In this newly updated review, we once again put cycling shorts through the roughest tests to see what shorts out-pace the competition. We tested the shorts on indoor and outdoor rides. We rode up mountain passes at dawn and in thunderstorms, we raced in criteriums, road races, and time trial hill climbs. We took the shorts on lonely highways across desert landscapes both during the heat of the day and during the chilly nights. We rose them on iconic, torturous rides like the 85-mile LeMond Loop made famous by past Tour de France winner Greg LeMond and the Death Ride, a.k.a.: "the 128-mile Tour of the California Alps." We crashed in them, we washed them repeatedly because they/we were sweaty, stinky, and dirty, we completely soaked them in tests to check their capacity to wick away moisture and we wore them to coffee houses, grocery stores, and Pilates classes because, hey, the life of a woman on a bike is a busy one.
Comfort & Fit
We hired Captain Obvious to write this section for us: we tested Comfort and Fit by repeatedly putting on the shorts, wearing them on rides, and assessing how we felt. Then, we washed the shorts and tried them on again. We asked ourselves: what, if anything, changed? We watched for bulges or unnecessary folding, or if a garment felt like it wasn't made for the unique body position of the road cyclist, which requires that the waist be higher on the back.
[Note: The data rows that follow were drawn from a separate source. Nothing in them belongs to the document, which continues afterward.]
DFT results

WMo3C4 [P-6m2] was studied in DFT-PBEsol, where its bulk modulus equals 382 GPa. Within PET-OMAD-S (machine-learned potential), InGaSe2 [R3m] is found to have a bulk modulus of 46 GPa. Within PET-OMAD-S (machine-learned potential), A15 Nb$_3$Sb (at 2 GPa) is found to have a bulk modulus of 174 GPa. Within DFT-PBEsol, Ni$_2$CuMo [I$\bar{4}$m2] is found to have a bulk modulus of 238 GPa. Within DFT-HSE06, Zn$_2$AgNi$_2$Ca [P$\bar{3}$m1] is found to have a bulk modulus of 68 GPa. Al$_4$CuCo$_3$ [P4/mmm] was studied in SevenNet-0 (machine-learned potential), where its bulk modulus equals 152 GPa. EuAgMgCa [F$\bar{4}$3m] was studied in DFT-PBEsol (remark: not the ground state), where its bulk modulus equals 32 GPa. Within DFT-PBEsol, Pt$_2$Zr$_4$CN [P$\bar{3}$m1] is found to have a bulk modulus of 189 GPa. InAgGeTe$_4$ [I$\bar{4}$] was studied in PET-OMat-S (machine-learned potential), where its bulk modulus equals 21 GPa. Within MACE-MPA-0 (machine-learned potential), CuSeO$_3$ [P2$_1$/m] is found to have a bulk modulus of 77 GPa. Within DFT-PBEsol, MoZrN [P4/nmm] is found to have a bulk modulus of 263 GPa. Al$_2$CO [I$\bar{4}$2d] was studied in PET-OMat-S (machine-learned potential), where its bulk modulus equals 149 GPa. Within PET-OMat-S (machine-learned potential), VW$_4$NbC$_6$ [P$\bar{6}$m2] is found to have a bulk modulus of 342 GPa. Co$_3$HfB [Pm$\bar{3}$m] was studied in BEEF-vdW, where its bulk modulus equals 213 GPa. AlGaInBSb$_4$ [I$\bar{4}$] was studied in PET-OMAD-S (machine-learned potential), where its bulk modulus equals 57 GPa. ordered In$_{0.125}$Al$_{0.875}$As$_{0.625}$P$_{0.375}$ [R3m] was studied in PET-OMat-S+D3(BJ) (machine-learned potential), where its bulk modulus equals 75 GPa. Within BEEF-vdW, KLaSi2O6 [Fm-3m] is found to have a bulk modulus of 205 GPa. BaRhAsO6 [P312] was studied in optPBE-vdW, where its bulk modulus equals 97 GPa. Within PET-OMAD-S (machine-learned potential), Zn4SSe2Te [Pmm2] is found to have a bulk modulus of 61 GPa. Within DFT-PBEsol, Ta$_2$Nb$_5$ [R$\bar{3}$m] is found to have a bulk modulus of 189 GPa. Ti3W2Zn [Cmmm] was studied in MACE-MPA-0 (machine-learned potential), where its bulk modulus equals 133 GPa. AgPtCu [P4/nmm] was studied in EAM (force field) (remark: doubtful: it relaxed to a cell whose proportions differ from the given one's by over 8%), where its bulk modulus equals 142 GPa. Within PET-MAD-S 1.6 (machine-learned potential), FrAg3S2 [P-3m1] (remark: doubtful: it relaxed to a cell whose proportions differ from the given one's by over 8%) is found to have a bulk modulus of 15 GPa. LiAlI4 [I-4] was studied in DFT-PBEsol, where its bulk modulus equals 6 GPa. Within DFT-PBEsol, AlLi$_3$P$_2$ [Ibam] is found to have a bulk modulus of 42 GPa. SbAsO$_4$ [I4$_1$/a] was studied in DFT (LDA) (remark: doubtful: the cell is unstable against strain in DFT), where its bulk modulus equals 146 GPa. Pb$_2$ZnBeSbPAs$_2$ [P1] was studied in PET-MAD-S 1.6 (machine-learned potential), where its bulk modulus equals 56 GPa. Within DFT-r2SCAN, MgNi2O3 [C2/m] is found to have a bulk modulus of 199 GPa. InHgRbF$_6$ [P312] was studied in DFT-PBEsol, where its bulk modulus equals 26 GPa. TiNbSi$_2$ [Pmn2$_1$] was studied in PET-MAD-S 1.6 (machine-learned potential), where its bulk modulus equals 162 GPa. Within PET-OMat-S (machine-learned potential), Cd$_2$MgSSe$_2$ [P3m1] is found to have a bulk modulus of 63 GPa. AlAs was studied in PET-OMAD-S (machine-learned potential), where its bulk modulus equals 67 GPa. In the lab, it shows a bulk modulus of 74 GPa (X-ray diffraction in a diamond anvil cell).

First-principles data

[r²SCAN+rVV10] half-Heusler LiMgBi [F-43m]: volume = 25.5 Å³ per atom
[DFT (r2SCAN)] Li₂CaHfO₄ [I4̄m2, #119]: volume = 11.7 Å³ per atom
[r²SCAN+rVV10] anti-bixbyite Be₃P₂: volume = 13.2 Å³ per atom
[DFT (r2SCAN)] Hf5Al3 [P63/mcm]: volume = 20.1 Å³ per atom
[r²SCAN+rVV10] Na2SnSe3 [Cc]: volume = 27.0 Å³ per atom
[DFT-PBE] RbLiBeCl₄ [I4̄, #82]: volume = 27.9 Å³ per atom
[DFT (r2SCAN)] Li₄NiFe₃O₈ [Cm, #8]: volume = 10.7 Å³ per atom
[DFT (r2SCAN)] EuIrSi₂ [Cmcm, #63]: volume = 18.8 Å³ per atom
[DFT (r2SCAN)] Tl₂Ba₂Ca₂Cu₃O₁₀ [I4/mmm, #139]: volume = 14.1 Å³ per atom
[DFT (r2SCAN)] EuTiBO5 [C2/c]: volume = 10.6 Å³ per atom
[DFT (r2SCAN)] Li₅Ca₂Zr₃N₇ [R3m, #160]: volume = 11.6 Å³ per atom
[r²SCAN+rVV10] HgPt₂I₆ [P2₁/c, #14]: volume = 36.9 Å³ per atom
[DFT (r2SCAN)] Re₄CoOs₂Ir [Amm2, #38]: volume = 13.8 Å³ per atom
[r²SCAN+rVV10] Bi2MnS4 [C2/m]: volume = 23.3 Å³ per atom
[r²SCAN+rVV10] GeH₄ [C2/c, #15]: volume = 9.1 Å³ per atom
[DFT (r2SCAN)] Mn₂RuPt₉ [P3̄m1, #164]: volume = 15.1 Å³ per atom
[DFT (r2SCAN)] Pb₂BiO₂(AsO₄) [Cmc2₁, #36]: volume = 16.5 Å³ per atom
[DFT (r2SCAN)] MnNi [Pnma, #62]: volume = 11.9 Å³ per atom; vs experimental value: MnNi (P4/mmm): volume 11.89 Å³/atom (diffraction)
[DFT (r2SCAN)] KMoReO₆ [F4̄3m, #216]: volume = 12.5 Å³ per atom
[r²SCAN+U] NiAl₂GeO₆ [R3, #146]: volume = 9.0 Å³ per atom
[hybrid DFT (HSE06)] NaBa2IO6 [Fm-3m]: volume = 14.5 Å³ per atom
[DFT (r2SCAN)] Cs₃PtF [R3̄c, #167]: volume = 35.7 Å³ per atom
[DFT (r2SCAN)] RbAg₃Se₂ [C2/m, #12]: volume = 25.1 Å³ per atom; vs experimental value: volume 24.75 Å³/atom (diffraction)
[DFT (r2SCAN)] Pa₂Mo₂O₁₁ [R3̄m, #166]: volume = 21.1 Å³ per atom
[DFT-PBEsol] ZnHfN₂ [P3m1, #156]: volume = 11.9 Å³ per atom
[DFT (r2SCAN)] FeSc₂S₄ [Fd3̄m, #227]: volume = 20.7 Å³ per atom; vs experimental value: volume 20.68 Å³/atom (diffraction)
[r²SCAN+rVV10] TaSCl [P31m]: volume = 20.4 Å³ per atom
[DFT-PBE] ordered K₀.₂Na₀.₈ [I4/mmm, #139]: volume = 46.1 Å³ per atom
[r²SCAN+rVV10] Ba₂Mn₃As₃F [P4/nmm, #129]: volume = 22.3 Å³ per atom
[r²SCAN+U] Mn₅CrO₈ [C2/m, #12]: volume = 11.1 Å³ per atom
[DFT (r2SCAN)] Pd₃Sb [I4/mcm, #140]: volume = 16.6 Å³ per atom
[DFT (r2SCAN)] TiRh₅As [P4/mmm, #123]: volume = 14.6 Å³ per atom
Calculated properties

## Au2RbK2CsP2 (Pm, No. 6)
PBEsol results
compression modulus: 22 GPa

Computed values

The (100) facet of Na₂O₄W (#227) was studied in r²SCAN (remark: may be polar), where its E_surf equals 1.40 J/m².
The (110) facet of CdMg₂Se₂Te (#36) was studied in r²SCAN+rVV10, where its E_surf equals 0.47 J/m².
The (411) facet of Ba₃Nb₄O₁₂ (#229) was studied in r²SCAN, where its E_surf equals 1.11 J/m².
The (001) surface of CsCd4P3 (P4/mmm) was studied in r²SCAN+rVV10 (remark: may be polar), where its E_surf equals 0.65 J/m².
The (10-1) surface of Cu3AsSe3S (Cm) was studied in r²SCAN, where its E_surf equals 0.32 J/m².
Within r²SCAN, the (107) facet of Al₃Co₂ (#139) is found to have an E_surf of 1.92 J/m².
The (11-3) facet of CNbTi₂ (#12) was studied in r²SCAN, where its E_surf equals 2.10 J/m².
Within LDA, the (100) facet of PtSrZn (#62) is found to have an E_surf of 0.98 J/m².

DFT results

Formula; Space group; System; Method; Remark; Result
monoclinic Fe2PtNi4; Cm, no. 8; -; r2SCAN+rVV10; -; "DOS near E_F (about ±0.2 eV) 0.788 states/eV per atom; spin polarisation near the Fermi level -61.85 %; largest local spin magnetic moment μ_spin 3.185 μ_B"
tetragonal RhSn4(001) surface; I41/acd, no. 142; 17.4 Å film; HSE06; doubtful; DOS near E_F (about ±0.2 eV) 0.217 states/eV per atom
tetragonal tungsten monoboride(100) surface; -; 7.8 Å film; r2SCAN+SOC; -; DOS near E_F (about ±0.2 eV) 0.542 states/eV per atom
tetragonal TiTa2Si2(100) surface; P4/mbm, no. 127; 13.2 Å film; optB88-vdW; -; DOS near E_F (about ±0.2 eV) 0.618 states/eV per atom
PtPd8Sn2; Immm; (001) surface, 17.8 Å film; r2SCAN; -; DOS near E_F (about ±0.2 eV) 0.548 states/eV per atom
monoclinic Ta3NbV(010) surface; C2/m, no. 12; 6.8 Å film; PBEsol; -; DOS near E_F (about ±0.2 eV) 1.367 states/eV per atom
tetragonal Ta3Mo; I4/mmm, no. 139; -; PBEsol; -; DOS near E_F (about ±0.2 eV) 1.025 states/eV per atom
hexagonal TaFeB4(11-20) surface; P6/mmm, no. 191; 4.6 Å film; r2SCAN; doubtful: the cells may be in different spin or electronic states, so their differences needn't come from the stated change; DOS near E_F (about ±0.2 eV) 0.271 states/eV per atom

We rode in the saddle, out of the saddle, and (even once) we fell off the saddle, all the while keeping notes on how we felt in the short and how the short felt against our skin.
Padding & Protection
In the process of completing this review, we have formulated a Public Service Announcement (PSA) for every single person interested in purchasing a cycling short. Did you know that all quality cycling shorts are created equal up to approximately 40 miles or two hours in the saddle? This, much like your Aerobic Threshold, marks the territory between "it's all good" and "ouch!"
This is neither good nor bad news, but something to keep in mind: if you are a cyclist who will never spend more than two hours in the saddle, most of the shorts in this review will do. Take your pick: every single pair of shorts in this review will have you smiling and loving life for 40 miles.
Anything over that threshold, however, we found that things start to change. Shorts and bibs that passed the two-hour test will take your cycling adventures to the next level.
We tested the breathability and quality of the fabric by conducting what we call a "Soak Test," which is exactly what it sounds like: using a highly-calibrated garden hose, we soaked the shorts and then placed them on a drying rack, timing how long it takes the shorts to dry. While this doesn't exactly replicate experiencing a downpour on a bike, it does gesture to the short's hydrophobic qualities, and how well it will wick away sweat, keeping you high and dry on the ride.
To be blunt, we tested durability by riding in these shorts A LOT. If the day involved a bike somehow, the nine shorts included in this review went along for the ride.
The shorts were subjected to efficiency testing on a trainer calibrated to measure pedal stroke, power, and left/right balance. They went with us on one, two, three, four, five and even an 8.5-hour ride. Then, we scrutinized each short for signs of wear. We also took into consideration the manufacturer's warranty that accompanies each garment. If a seam comes loose or a logo de-lams, don't you want the peace of mind knowing that you can have the short repaired or replaced?
Despite being rather subjective, we included this metric in our review to demonstrate that while "Style" might seem superficial and unrelated to a short's design or performance, it is, instead, a visual indicator of both of these things. The cut, fit, and style of each short makes a HUGE difference as to how the short will A) look on you and B) protect you during the ride.
What's even more interesting, however, is that the "look" of the short corresponds to how well it scored in other review metrics, such as Comfort & Fit, Fabric & Breathability, and Padding and Protection. In other words, if it looks unsightly, it probably feels just as bad, or worse.